Electrochemical reduction of carbon dioxide on nanostructured catalysts
Abstract
There is great interest in the conversion of carbon dioxide (CO2) to useful chemicals and fuels toward addressing the increasingly serious impacts of global climate change. The electrochemical reduction of CO2 has garnered keen and broad interest due to the development of efficient electrocatalysts. In this thesis I initially demonstrated a facile approach for the synthesis of a novel nanostructured thin film comprised of Cu nanoparticles (NPs) and reduced graphene oxide (rGO) on a glassy carbon electrode (GCE), via the direct electrochemical reduction of a mixture of copper and graphene oxide (GO) precursors. The effects of an applied potential on the electrochemical reduction of CO2 was investigated using linear sweep voltammetric (LSV) and chronoamperometric (CA) techniques.

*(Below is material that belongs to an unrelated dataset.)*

| compound | space group | theory | result |
|---|---|---|---|
| Li5Au6Sn | Immm | DFT-r2SCAN | total DOS at the Fermi energy calculated with SOC 0.21 per eV per atom |
| Ni4Rh2Pt3 | C2/m | DFT-r2SCAN | total DOS at the Fermi energy calculated with SOC 0.97 per eV per atom; cohesive energy Ec including the spin-orbit interaction 4.97 eV/atom |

Carbon monoxide (CO) and formate were found as the primary products based on gas chromatograph (GC) and high performance liquid chromatography (HPLC) analysis. The electrochemical reduction of CO2 at the Cu/rGO thin film was further studied using in situ electrochemical ATR-FTIR spectroscopy to identify the liquid products that were generated at different applied cathodic potentials. Our experimental measurements revealed that the nanostructured Cu/rGO thin film exhibited excellent stability and superb catalytic activity for the electrochemical reduction of CO2 in an aqueous solution, with a high current efficiency of 69.4% at -0.6 V vs. RHE.